Hi Dave,
Your boat is one of my favorites. I just love the red, the canvas color, the engines...all of it. If I could clone one existing 22 for my own boat, I think it would be Sea Shift :thup
My boat was made in Kent too, which is something I wanted, if possible. However, I realized that would be no guarantee of anything (it was more because there are some features on the "older" boats that I prefer), so I looked for one that had been used as little as possible and stored indoors. I knew in advance that I'd want to be improving the core protection, and I wanted a good chance of not having to do too much re-coring (BTDT on other boats :cry)
Anyway, I don't think your solution would have worked for me (unless I am misunderstanding it, which is entirely possible), and what I did was actually not very hard. Let me see if I can explain better than I did before:
1) The hole through the topsides of my boat was through solid fiberglass only, right from the inside of the boat to the outside. I could see the whole hole. So there was no chance for "interleakage" from what I could see.
2) However, said hole was 1" above the bottom of the anchor locker. So while it would drain just fine to a point, it could also leave 1" of water/mud/salt in the bottom of the locker. My boat's anchor locker had never been used, from what I can see, and the boat was stored indoors, so this had not happened... yet. But I plan to anchor as often as I can, so if my anchor locker is going to have a drain, I want it to drain the whole locker, not just the top 7/8 of it.
I had considered a nice solution I had seen on C-Brats, which was to use a tank vent in the hole, which has a spigot to line the hole; but after looking more closely at my particular boat, I could see that wouldn't have helped since the problem was just that the hole was too high, not that there was an internal gap that needed bridging.
Thus I obtained a slightly larger clamshell (matches the old one but about 50% larger), and I mocked it up in place to see what it would "allow" me to do (without any extra cosmetic hassle). As it turned out, I could not only cover up the original hole, and two of the original clamshell fastener holes (I'm using the third one over again), but I could make a new hole at the bottom of the locker, and that hole would also be within the new clamshell.

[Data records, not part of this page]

Compound, Space group, System, Theory, Remark, Result
Ta2Ru, C2/m, uniaxial strain ∥ [100]: -2.4%, r2SCAN, -, a-axis lattice constant 9.994 Å; cell length b 3.211 Å; length of lattice vector c 6.533 Å; mass density 15.63 g/cm³; average nearest-neighbour interatomic distance 2.691 Å; distance from ruthenium to the closest atom in its first coordination shell 2.691 Å
C14H16Cu2N8S4, P-1, under 1.5 GPa, r²SCAN+D3(BJ), -, longest C bond length in the first coordination shell 1.436 Å; ΔV/V -7.798 %
TaNi, Pm-3m, at the lattice parameters of TaCu, HISS, -, calculated electronic band gap 0.0 eV
C6H6B2F2O4, P-1, -, r²SCAN+D4, -, calculated lowest direct bandgap 3.155 eV
Cs5AuO2S, P4/mmm, -, B1WC, -, calculated electronic band gap 2.5 eV
Mn4PdAl5, P4/mmm, -, MVS, -, calculated electronic band gap 0.0 eV
CuInSb, I4mm, -, RPA@r²SCAN, -, E_f 0.1 eV atom⁻¹
cadmium cyanamide, P63/mmc, -, LDA, doubtful, reciprocal of the direction-averaged inverse hole effective mass 1.265 mₑ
Simulation summary

Calculations on the (101) surface of Hf3Ge (space group P42/n) with r2SCAN yield a work function of 3.7 eV.

Calculations on the (012) facet of LiYAlB6 (space group Pmma, orthorhombic) with r2SCAN yield a work function of 3.5 eV.

With r2SCAN, we obtain for the (001) facet of Sc4NbP5 (space group I4/mmm, tetragonal) a work function of 4.2 eV.

Calculations on the (101) surface of CaY3O2N2 (space group C2/m) with r2SCAN yield a work function of 2.4 eV.

Calculations on the (021) facet of NbGe2 (space group Cmcm, orthorhombic) with r2SCAN yield a work function of 4.6 eV.

Calculations on the (0001) surface of CaBeSi (space group P63/mmc) with r2SCAN yield a work function of 1.7 eV.

Calculations on the (10-13) facet of Zr2TaB6 (space group P6/mmm, hexagonal) with r2SCAN yield a work function of 4.2 eV.

Calculations on the (10-14) facet of HfNbN2 (space group R-3m, rhombohedral) with r2SCAN yield a work function of 2.3 eV.

Calculations on the (102) surface of ZrTaB4 (space group Immm) with r2SCAN yield a work function of 3.9 eV.

With r2SCAN, we obtain for the (221) facet of AgCd3 (space group Pm-3m, cubic) a work function of 4.1 eV.

With r2SCAN+rVV10, we obtain for the (11-20) facet of ZrTaAsS (space group P3m1, trigonal) a work function of 3.9 eV.

Calculations on the (11-23) facet of Y3O (space group R-3c, rhombohedral) with r2SCAN yield a work function of 3.2 eV.

With r2SCAN, we obtain for the (02-21) facet of L11 PtAg (space group R-3m, rhombohedral) a work function of 4.8 eV.

Calculations on the (411) facet of Tc5BeSi2 (space group I4/mcm, tetragonal) with r2SCAN yield a work function of 4.6 eV.

Calculations on the (201) facet of Zr6N5 (space group C2/m, monoclinic) with r2SCAN yield a work function of 2.5 eV.

With r2SCAN, we obtain for the (151) facet of Sc2TiB5 (space group Cmcm, orthorhombic) a work function of 3.9 eV.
According to r²SCAN+rVV10, L21 Ru₂SnTi has a volume of 15.1 Å³/atom. According to r²SCAN+rVV10, alpha-dicobalt silicide has a cohesive energy of 5.27 eV per atom.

{"formula": "Zr2S", "sg": "P63/mmc", "case": "under 7.5 GPa pressure", "xc": "r2SCAN meta-GGA", "change in volume [%]": -5.311}
{"formula": "Ni2AuSn4", "sg": "R-3m", "case": "under 16 GPa pressure", "xc": "r2SCAN meta-GGA", "change in volume [%]": -10.99}
{"formula": "TiMoTaC3", "sg": "P3m1", "case": "under 12 GPa pressure", "xc": "r2SCAN meta-GGA", "change in volume [%]": -3.518}
{"formula": "La2BiAs", "sg": "P4/mmm", "case": "under 2 GPa pressure", "xc": "r2SCAN meta-GGA", "change in volume [%]": -3.160}
{"formula": "YSc2Pd3", "sg": "P4/mmm", "case": "under 2.5 GPa pressure", "xc": "r2SCAN meta-GGA", "change in volume [%]": -2.096}
{"formula": "BaPbTiNbO6", "sg": "I4/mmm", "case": "at 4.5 GPa", "xc": "r2SCAN meta-GGA", "change in volume [%]": -2.295}
{"formula": "GeSb6S10", "sg": "R-3m", "case": "at 1 GPa", "xc": "r2SCAN+rVV10", "change in volume [%]": -2.491}
{"formula": "V3Cr3Sb2", "sg": "R32", "case": "under 5 GPa pressure", "xc": "r2SCAN meta-GGA", "change in volume [%]": -2.277}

hybrid DFT (HSE06) run on C32H26O6 [P-1] finished: computed band gap = 2.99 eV
hybrid DFT (HSE06) run on Rb2SnI2Cl2 [I4/mmm] finished: computed band gap = 1.90 eV
hybrid DFT (HSE06) run on RbPt2Se3 [R-3m] finished: computed band gap = 1.68 eV
hybrid DFT (HSE06) run on CsAuHg [Pmma] finished: computed band gap = 0.00 eV
DFT (r2SCAN) run on V5Ru6As [Immm] finished: computed band gap = 0.00 eV
DFT (r2SCAN) run on Tl2SrCaF6 [P2_1/c] finished: computed band gap = 4.41 eV
hybrid DFT (HSE06) run on Ru2GeSb [Pmc2_1] finished: computed band gap = 0.00 eV
hybrid DFT (HSE06) run on Ba4BiAsBr2 [P2/m] finished: computed band gap = 1.26 eV
hybrid DFT (HSE06) run on Na3CaB5O10 [P-1] finished: computed band gap = 6.24 eV
hybrid DFT (HSE06) run on C12H8MoN2O4Zn [P2_1/m] finished: computed band gap = 3.48 eV
hybrid DFT (HSE06) run on Pd12Au3Ga [P4/mmm] finished: computed band gap = 0.00 eV
DFT (r2SCAN) run on Fe2CoPt8 [C2/m] finished: computed band gap = 0.00 eV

Computed values

With LDA+U, we obtain for GdHBr$_{2}$ (P6$_{3}$/mmc, no. 194) a m$_{h}$* (harmonic average over directions) of 0.830 mₑ and a largest local magnetic moment (spin contribution) of 6.884 μB.

Calculations on InAg$_{2}$F$_{5}$ (Immm, no. 71) with r2SCAN meta-GGA (remark: doubtful) yield a m$_{h}$* (harmonic average over directions) of 3.764 mₑ.

Calculations on BiMg$_{4}$PN$_{6}$ (Cm, no. 8) with LAK (remark: doubtful) yield a m$_{h}$* (harmonic average over directions) of 1.684 mₑ.

Calculations on Ba4H4At3I (I4mm) with optB88-vdW yield a m$_{h}$* (harmonic average over directions) of 0.638 mₑ, a G$_{H}$ of 15.02 GPa, a modulus of elasticity (Hill average) of 37.75 GPa, a C11 of 57.40 GPa, a C12 of 12.23 GPa and a C13 of 19.32 GPa.

Calculations on ordered Mg$_{0.25}$Hg$_{0.75}$Se (P$\bar{4}$3m, no. 215) with MGGAC yield a m$_{h}$* (harmonic average over directions) of 0.273 mₑ.

With DFT (PBEsol), we obtain for Mg$_{3}$HgS$_{2}$Te$_{2}$ (P3m1, no. 156) a m$_{h}$* (harmonic average over directions) of 0.225 mₑ, a G$_{H}$ of 13.81 GPa, a modulus of elasticity (Hill average) of 37.50 GPa, a C11 of 66.43 GPa and a C12 of 37.54 GPa.

With DFT (PBEsol), we obtain for MgGa2SiSb4 (I-42m) (remark: doubtful: the gap is so narrow that the bands may be inverted) a m$_{h}$* (harmonic average over directions) of 0.059 mₑ.

With MVS, we obtain for Ag$_{2}$SrSiS$_{4}$ (I222, no. 23) a m$_{h}$* (harmonic average over directions) of 0.454 mₑ.

With DFT-LDA, we obtain for SrTlBr$_{3}$ (R3c, no. 161) a m$_{h}$* (harmonic average over directions) of 1.739 mₑ.

Calculations on Be$_{2}$LiKAs$_{2}$ (P$\bar{3}$m1, no. 164) with DFT (PBEsol) yield a m$_{h}$* (harmonic average over directions) of 0.347 mₑ, a G$_{H}$ of 31.58 GPa, a modulus of elasticity (Hill average) of 74.98 GPa, a C11 of 153.0 GPa and a C12 of 30.37 GPa.

Calculations on Cu2HgSiS4 (I-42m) with DFT (PBEsol) yield a m$_{h}$* (harmonic average over directions) of 0.332 mₑ, a G$_{H}$ of 30.22 GPa, a modulus of elasticity (Hill average) of 81.02 GPa, a C11 of 112.1 GPa and a C12 of 74.74 GPa.

With DFT (PBEsol), we obtain for MgNaKSiS$_{4}$ (I222, no. 23) a m$_{h}$* (harmonic average over directions) of 1.165 mₑ and an ω$_{max}$(Γ) of the simulation cell of 507.3 cm^-1.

So that's what I did. I am reusing the "apex" fastener hole on the new clamshell. One of the disused ones will be under the flange of the new clamshell, so I have filled that with thickened epoxy; and the third one was subsumed by the new drain hole.
The new drain hole also only goes through solid fiberglass. So I will chamfer the new hole, then coat the inside with neat epoxy just to "extra" seal it (although the fiberglass already looks well wetted out from the original construction, with no dry fibers or etc.). After that I will drill two new holes for the new clamshell fasteners, chamfer them slightly, and then bed and fasten the new clamshell in place.
Originally I had figured I'd be filling the original drain hole with thickened epoxy, but as it falls under the "dome" of the new clamshell, I realized there would be no need, as all it can really do is drain the locker faster if there is more water in it. Since they are both small, machined holes, there is no structural worry.
But I still wanted to understand what other people were experiencing with the "liner," to make sure I wasn't missing something.
I hope I explained more clearly this time. I sometimes worry about being too wordy, for fear of sending people running and screaming, so I cut back -- but then maybe it's not worth it as it makes things harder to understand. I think I will start a thread for my boat, and then I'll put in some photos which will probably be worth 1,000 words

Having just removed the transom drain tube (which was one of my #1 "I've got to dig into this" items), I'm extra-motivated.